The best thing you can do is save yourself from wasting time by learning from the mistakes of others.

So, I decided to share the common shooting errors we see in almost every class we teach.

Common Shooting Errors

Don’t repeat these shooting mistakes and save yourself a ton of frustration!

Mistake 1: Neglecting to raise the support hand higher on the frame when gripping.

It’s very common for new shooters and beginners to grip a pistol with their support hand lower than it should be. This is usually the result of a shooter’s firing hand thumb ‘getting in the way.’

When you establish your support hand grip, you want to move your shooting hand thumb out of the way (I.e. grabbing your pistol using the other four fingers of your firing hand while the thumb initially remains up like a hitch-hiker thumb.)

By doing this with your firing hand thumb, you create space for your support hand to go. Now, you’ll be able to get your support hand higher to get more leverage.

Mistake 2: Neglecting to place the web of one’s firing hand high and tight against a pistol’s beaver tail/tang.

Proper pistol grip

Having space results in a ‘weak’, improper grip. Space gives the firearm space to ‘move into’ during recoil and muzzle flip, causing inconsistency in one’s grip, speed, and accuracy.

Focus on the deliberate placement of your firing hand to establish a solid master grip on your pistol before drawing and/or presenting your weapon to shoot.

The last thing you want to do when it counts is to draw or present your weapon, then find out you need to adjust and regrip your pistol.

Mistake 3: Standing straight when shooting

Modified combat stance

When we shoot, recoil happens. The recoil causes pressure straight back, i.e. a rearward force.

To combat recoil, it’s important to move your center of gravity forward. This is done by adjusting your stance, moving your head slightly forward, and bending slightly forward at the waist.

Shooting with an upright stance is great for longer-range, single shots (e.g. bullseye shooting) where steadiness is more important than stability and mobility.

However, in real shootings, one needs to be mobile and he/she will be taking multiple shots.

To shoot as fast and as accurately as you can, you need to move your center of gravity forward.

Mistake 4: Slapping the trigger

Slapping the trigger

Many shooters, regardless of skill level, will find themselves slapping the trigger–especially new and beginner shooters.

Slapping the trigger refers to an abrupt trigger pull causing a pistol’s sights to be disrupted at the ‘last second’ leading to an inaccurate shot.

Instead, shooters should have a steady trigger pull to the rear with constant, but minimal pressure. This will help ensure that the gun’s sights do not move when the shot breaks.

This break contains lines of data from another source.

DFT results

crystal & system & theory & remark & result \\
\hline
stack of two Ta$_2$Se$_3$ monolayers & - & r2SCAN+rVV10 & this method failed a lab check: work of separation & reversible work of separation per unit interface area 0.331 J m⁻² \\
Fe(110) on AlPO4(10−12) (berlinite structure) & - & r2SCAN+rVV10 & - & interfacial separation 1.84 Å \\
sulfur substituted for germanium or silicon at the interface of Si$_{0.75}$Ge$_{0.25}$ grown on Si(001) & 1.69 x 10^14 cm^-2 & HSE06 & the alloy is an ordered stand-in & interfacial segregation energy (Si bulk reference) -0.07 eV; interface segregation energy with respect to a bulk-like site in Si$_{0.75}$Ge$_{0.25}$ 0.01 eV; partition energy in Si$_{0.75}$Ge$_{0.25}$ relative to Si -0.08 eV \\
P-4m2 Ga2AsP(100) [zincblende (110)] on R-3m La2GeI2(0001) & - & r2SCAN+rVV10 & - & work of separation (WoS) 0.22 J m⁻²; shortest interatomic distance across the interface 3.66 Å; interfacial dipole 0.25 eV \\
bilayer with WSSe on top of platinum diselenide & - & r2SCAN+rVV10 with HSE06 band edges & this method failed a lab check: barrier for holes & band offset VBM(PtSe$_2$) − VBM(WSSe) -0.563 eV \\
tetragonal cobalt distannide (110) contact on tetragonal HgCdTe$_2$(001) [zincblende (100)] & - & r2SCAN+rVV10 with HSE06 band edges & this method failed a lab check: a barrier's change between two metals on one substrate & n-type barrier height -0.27 eV; p-type barrier height 0.70 eV \\
orthorhombic lead(II) oxide (100)/cubic barium sulfide (100) stack & - & r2SCAN+rVV10 with HSE06 band edges & - & band offset VBM(PbO) − VBM(BaS) -0.08 eV; band offset CBM(PbO) − CBM(BaS) -0.25 eV \\
I-42d CdSiAs2(101) on P42/mnm TiO2(110) & - & r2SCAN+rVV10 with HSE06 band edges & - & band offset VBM(CdSiAs$_2$) − VBM(TiO$_2$) 2.62 eV; band offset CBM(CdSiAs$_2$) − CBM(TiO$_2$) 0.70 eV \\
Er$_3$Si$_5$(0001)/Si(111) interface with Al substituted for Si & 1.3 x 10^14 cm^-2 & r²SCAN & an idealized interface; this method failed its lab check & energy of the substitutional solute deep inside the Si region, relative to the primary interface site 0.94 eV; energy at the substitutional site in the sixth Si atomic layer relative to the main interface site 0.76 eV; E$_{rel}$ (substitutional, Si atomic layer 3, main interface site = 0) 0.45 eV; energy change on moving the impurity from the main interface site to a substitutional site in the second atomic layer of Si 0.00 eV; ΔE vs. main interface site (Si site, atomic layer 1 of Si) 0.43 eV; solute energy relative to the main interface site (substituted for Si, second atomic layer on the Er$_3$Si$_5$ side) 0.11 eV \\
bilayer with hafnium nitride bromide on top of platinum diselenide & - & HSE06 with r2SCAN's spin-orbit shift & - & calculated band gap of PtSe$_2$ 1.741 eV; calculated band gap of HfNBr 2.972 eV \\
tetragonal Cu$_2$HgGeS$_4$(001)/orthorhombic strontium bismuth tantalate (100) & - & r2SCAN+rVV10 & - & work of separation (WoS) 0.56 J m⁻²; shortest interatomic distance across the interface 2.13 Å; interfacial dipole -0.04 eV \\
platinum disulfide monolayer supported on Cu$_3$Au(111) & - & r2SCAN+rVV10 & - & work of separation without relaxation 1.129 J m⁻²; interfacial spacing 2.237 Å; contact work function 4.971 eV; vacuum level with the sheet relative to that without it 0.152 eV \\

Mistake 5: Not seeing what they need to see

When we ask new shooters and beginners after taking a series of shots, we’ll ask them if they were paying attention to their sights, and if they were, we ask them what they saw and where the sights were on target.

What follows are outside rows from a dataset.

Computed values

Within r²SCAN, BaCrHfO6 (P-421m) is found to have a magnetic moment of 0.00 μ_B/atom.
GeTaWS7 (Pmc21) was studied in r2SCAN+rVV10, where its magnetic moment equals 0.01 μ_B/atom.
Cs₄Ag₂Ca₂F₁₁ (#99) was studied in HSE06, where its magnetic moment equals 0.00 μ_B/atom.
Pd6Cu7 (P63/mmc) was studied in r²SCAN, where its magnetic moment equals 0.00 μ_B/atom.
Li₅Ca₃GeN₅ (#1) was studied in r²SCAN, where its magnetic moment equals 0.00 μ_B/atom.
Within r²SCAN, LiBa₂Ge₃ (#191) is found to have a magnetic moment of 0.00 μ_B/atom.
GaGe₂Sb (#122) was studied in r2SCAN+rVV10, where its magnetic moment equals 0.00 μ_B/atom.
Within r2SCAN+rVV10, Ni₃Ga₂Sb₄ (#121) is found to have a magnetic moment of 0.00 μ_B/atom.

First-principles data

When the (010) surface of Hf4ZrN5 in Immm (4.5 Å film) is calculated with PBE, the surface energy per unit area is 1.47 J/m2.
Task: estimate the HSE06 result for Sb_Te in a sheet of molybdenum ditelluride (7.14% Sb).
Answer: computed HOMO-LUMO energy gap ΔE_HL 0.000 eV

Q: What does PBEsol give for Si_Sb (next to 3 Al and 1 In) in monoclinic AlIn4P3Sb2 (No. 8) (1 in 6)?
A: The computed HOMO-LUMO energy gap ΔE_HL is 0.000 eV.

Q: What does r2SCAN+rVV10 give for In3As2Sb (P3m1)?
A: The computed HOMO-LUMO energy gap ΔE_HL is 0.000 eV.

Q: What does LDA give for Zn substituting for Ag (site 3 of 5) in Ag8SnSe6 (Pmn21) (1 in 16)?
A: The computed HOMO-LUMO energy gap ΔE_HL is 0.000 eV.

Task: estimate the SCAN result for Si_As (site 2 of 4) in rhombohedral AlIn3As4 (No. 160) (25% Si).
Answer: computed HOMO-LUMO energy gap ΔE_HL 0.000 eV

Task: estimate the optB88-vdW result for V_Si^0 (site 1 of 2) in R8 silicon (under -1% of biaxial strain in the (0001) plane, 32-atom cell).
Answer: computed HOMO-LUMO energy gap ΔE_HL 0.000 eV

Task: estimate the HSE06 result for a neutral Sb-on-In antisite in InGaSb2 (P3m1) (36-atom cell).
Answer: computed HOMO-LUMO energy gap ΔE_HL 0.000 eV, total magnetization of the cell 0.015 μ_B and largest single-site spin moment (m_max) 0.002 μ_B

Q: What does r2SCAN give for ZrTiS2Se2 (P3m1) (under -3% of biaxial strain in the (0001) plane)?
A: The computed HOMO-LUMO energy gap ΔE_HL is 0.000 eV.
In2GaN3 [P3m1] by vdW-DF-cx → calculated band gap 0.0 eV
orthorhombic WMoRu3Ag3 [Amm2, #38] by WC → calculated band gap 0.0 eV
rhombohedral Sn6GeSi3 [R3m, #160] by PBEsol → calculated band gap 0.0 eV
MAX-phase Ta2GaC, +2.4% uniaxial deformation along [1-100] by HSE06 → calculated band gap 0.0 eV
SrSn2S3 [C2/m] by r2SCAN → calculated band gap 0.9 eV
titanite-type CaSi2O5 [C2/c] by r2SCAN+D3(BJ)-ATM → calculated band gap 5.9 eV
hexagonal Y3Sc3PtSi2 [P-62m, #189] by HSE12 → calculated band gap 0.0 eV
tetragonal Cs4TlCl5 [I4, #79], -1.2% uniaxial deformation along [100] by HSE06 → calculated band gap 5.2 eV
Ba3Sb2O8 [R-3m], +2.4% biaxial strain in the (0001) plane, other dimensions held by HSE06 → calculated band gap 4.6 eV
pyrochlore lutetium titanate [Fd-3m, #227], (001)-plane biaxial strain: -0.5% by PBEsol → calculated band gap 2.6 eV
W2ZnO4 [Fd-3m], -0.75% biaxial strain in the (111) plane by rev-vdW-DF2 → calculated band gap 0.0 eV
Pb2MgI6 [P-31m] by rVV10 → calculated band gap 2.3 eV
orthorhombic B4PAsSb2 [Pmm2, #25] by HSEsol → calculated band gap 0.9 eV
monoclinic CaZrGeO5 [C2/c, #15] by HSE06 → calculated band gap 5.7 eV
tetragonal Ti3Pd5 [P4/mmm, #123], +1.6% biaxial strain in (110), no Poisson relaxation by PBEsol → calculated band gap 0.0 eV
monoclinic ZnCd2C3N6 [C2/m, #12], pressurized to 16 GPa by HISS+SOC → calculated band gap 4.1 eV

1. Ge1 Ir2 Si1 [P21/c]: r2SCAN meta-GGA CIELAB lightness L* 69, CIELAB a* -1, CIELAB b* -4, CIELAB chroma 4
2. Ba3ZrV2O9 (barium zirconium vanadium oxide) [C2]: HSE06 hybrid DFT largest magnitude of the magnetisation integrated over one V-centred atomic sphere 0.75 Bohr magnetons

Computed values

formula	symmetry	functional	result
Be16GeSi15As32	I-4, no. 82	r2SCANh	calculated band gap including spin-orbit coupling 1.69 eV; ρ 4.17 g/cm3; energy relative to the most stable decomposition products 0 meV per atom
Ca18Ga17AlSe18S27	P3m1, no. 156	DFT-HSE06	calculated band gap including spin-orbit coupling 1.89 eV
Sr11CaLu24O48	Imm2, no. 44	DFT-HSE06	calculated band gap including spin-orbit coupling 4.69 eV
Zn11SnMo12O48	C2	r2SCANh	calculated band gap including spin-orbit coupling 1.04 eV; ρ 5.84 g/cm3; energy relative to the most stable decomposition products 18 meV per atom
CaMg7Hg8O16	C2/m, no. 12	B3LYP	calculated band gap including spin-orbit coupling 3.69 eV; ρ 7.50 g/cm3; energy relative to the most stable decomposition products 22 meV per atom
Cu16AsP15N32	I-4	r2SCANh	calculated band gap including spin-orbit coupling 2.99 eV; ρ 5.41 g/cm3; energy relative to the most stable decomposition products 27 meV per atom
MgCd3(CO3)4	R-3, no. 148	DFT-HSE06	calculated band gap including spin-orbit coupling 5.10 eV
Y3Cu4W8SbO32	C2, no. 5	DFT-HSE06	calculated band gap including spin-orbit coupling 2.29 eV; ρ 7.29 g/cm3; energy relative to the most stable decomposition products 60 meV per atom
Pb8Zr4Ti3SnO24	I4mm, no. 107	r2SCANh	calculated band gap including spin-orbit coupling 3.16 eV; ρ 8.13 g/cm3; energy relative to the most stable decomposition products 41 meV per atom
Mg8Cd7SnTe4Se12	P1	HSEsol	calculated band gap including spin-orbit coupling 1.44 eV; ρ 4.64 g/cm3; energy relative to the most stable decomposition products 78 meV per atom
Ca7SnGe16O40	Cm, no. 8	r2SCANh	calculated band gap including spin-orbit coupling 2.32 eV; ρ 5.27 g/cm3; energy relative to the most stable decomposition products 26 meV per atom
KBi5Nb4O18	Cm, no. 8	DFT-HSE06	calculated band gap including spin-orbit coupling 3.90 eV; ρ 7.32 g/cm3; energy relative to the most stable decomposition products 5 meV per atom
Sr8Ta15PO48	P1	r2SCANh	calculated band gap including spin-orbit coupling 4.36 eV; ρ 7.56 g/cm3; energy relative to the most stable decomposition products 45 meV per atom
Ag7CuGa8Se8S8	P1, no. 1	r2SCANh	calculated band gap including spin-orbit coupling 1.74 eV; ρ 5.19 g/cm3; energy relative to the most stable decomposition products 13 meV per atom
InGa3Al8P12	P1	B3LYP	calculated band gap including spin-orbit coupling 2.95 eV; ρ 2.94 g/cm3; energy relative to the most stable decomposition products 8 meV per atom
Mg7Al16SnGe8N32	I-42m, no. 121	r2SCANh	calculated band gap including spin-orbit coupling 1.06 eV; ρ 4.07 g/cm3; energy relative to the most stable decomposition products 99 meV per atom
Sr4Mg4HgCo3(PO4)8	P1, no. 1	r2SCAN+U	calculated band gap including spin-orbit coupling 3.59 eV
Sr15MgSc32O64	Fmm2, no. 42	DFT-HSE06	calculated band gap including spin-orbit coupling 4.49 eV
SnSi29N40	Pm, no. 6	DFT-HSE06	calculated band gap including spin-orbit coupling 5.42 eV
Li15TlTa16O48	P-1, no. 2	r2SCANh	calculated band gap including spin-orbit coupling 2.97 eV; ρ 7.19 g/cm3; energy relative to the most stable decomposition products 134 meV per atom
PbZr7O16	P1, no. 1	DFT-HSE06	calculated band gap including spin-orbit coupling 3.84 eV
TlAl15As16S48	Cm	DFT-HSE06	calculated band gap including spin-orbit coupling 1.73 eV
Sc18Mo2TeO36	P-3, no. 147	r2SCANh	calculated band gap including spin-orbit coupling 3.68 eV; ρ 4.41 g/cm3; energy relative to the most stable decomposition products 8 meV per atom
Sr7CaTa32O88	P312, no. 149	DFT-HSE06	calculated band gap including spin-orbit coupling 4.89 eV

Many will eventually admit that they were not paying as much attention to their sights as they should have, so they are unsure where the shot would actually land on the target.

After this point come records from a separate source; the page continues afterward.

InGaZnO4 (amorphous, quench rate = 270 K/ps), O atom (bonded to 2 Ga and 1 Zn; 2.64 Å from the defect) at an O vacancy holding one H (charge +1; as H on metal; the missing O was bonded to 2 In and 1 Ga; nearest metals Ga at 1.5 Å, In at 2.2 Å, In at 2.7 Å, Ga at 3.5 Å and Ga at 3.6 Å)
functional: HSE06 on r2SCAN geometries
remark: such values missed their lab check; a learned potential made the glass
nuclear quadrupole coupling constant C_Q of ¹⁷O: 5.79 MHz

First-principles data

Cs4NbInP4 (P21212, orthorhombic) by r²SCAN => crystallographic density Dx 4.08 g/cm^3, decomposition energy (negative if stable) -4 meV per atom, energy of cohesion 3.17 eV atom⁻¹
Mg36Bi12N11 (P4/mmm, tetragonal) by r²SCAN => bulk modulus 75 GPa
CuCd2GaSe4 (I-42m, tetragonal) by r²SCAN => bulk modulus 59 GPa
NaSn2N2 (R-3m, rhombohedral) by r2SCAN+rVV10 (remark: with spin-orbit coupling) => decomposition energy (negative if stable) 51 meV per atom
AsTe2 (P21/c, monoclinic), temperature: 300 by r2SCAN+rVV10 => lattice contribution to the c-axis thermal conductivity at 300 K from Boltzmann transport theory at the r2SCAN level 0.77 W/(m·K)
Zn3GeP2Se2 (P-4m2) by r2SCAN+rVV10 => V/N 21.0 Å³ per atom
Ba6Gd2Te3O18 (Immm) by r²SCAN => bulk modulus 111 GPa
Li2Cu5Zn5 (P3m1, trigonal) by r2SCAN, from the optical spectrum => conduction-electron plasma energy 7.88 eV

Computed values

In$_2$Ga$_2$NAs$_3$ (space group Cm)
functional: optB86b-vdW
remark: doubtful: it includes the strain energy of another functional's geometry
energy of mixing from Ga4NAs3 and In4NAs3 in the Cm structure: -18.41 meV/atom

With DFT-r2SCAN, we obtain for Ge1 Sc4 Te7 (P-3m1) (remark: doubtful: it includes the strain energy of another functional's geometry) an energy of formation of -1.15 eV per atom.
With MACE-MPA-0 (machine-learned potential), we obtain for Al1 Mn2 Sb1 (P21) an energy of formation of -0.04 eV per atom.
With PBE+U, we obtain for Gd7 Ge3 In6 Ni5 (P-6) an energy of formation of -0.60 eV per atom.
With rev-vdW-DF2, we obtain for Al2 Se2 Te1 (R3m) an energy of formation of -0.63 eV per atom.
Calculations on Ge3 Pb1 Si2 (Cm) with PET-OMAD-S (machine-learned potential) yield an energy of formation of 0.17 eV per atom.
Calculations on Cr1 F3 Na1 (Cmcm) with DFT-r2SCAN (remark: doubtful: it includes the strain energy of another functional's geometry) yield an energy of formation of -2.76 eV per atom.
With SevenNet-0 (machine-learned potential), we obtain for Nb1 O6 Pb2 Zr1 (P4mm) an energy of formation of -2.20 eV per atom.
With PET-OMat-S (machine-learned potential), we obtain for Ag5 Al1 La2 (R-3m) an energy of formation of -0.23 eV per atom.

Once you understand sight alignment and sight picture, it’s important to actually pay attention to your sights when breaking your shot.

Shooters tend to get too excited about hitting the target that they begin to change their focus too early from their sights to the target, which often leads to inaccurate shots–especially for beginners.

Learn from Others’ Mistakes

I hope these common mistakes save you from frustration as you progress in your shooting journey.

Are there other common mistakes you see? Leave us a comment below. Also, check out our Youtube video below on the topic for more details and demonstrations.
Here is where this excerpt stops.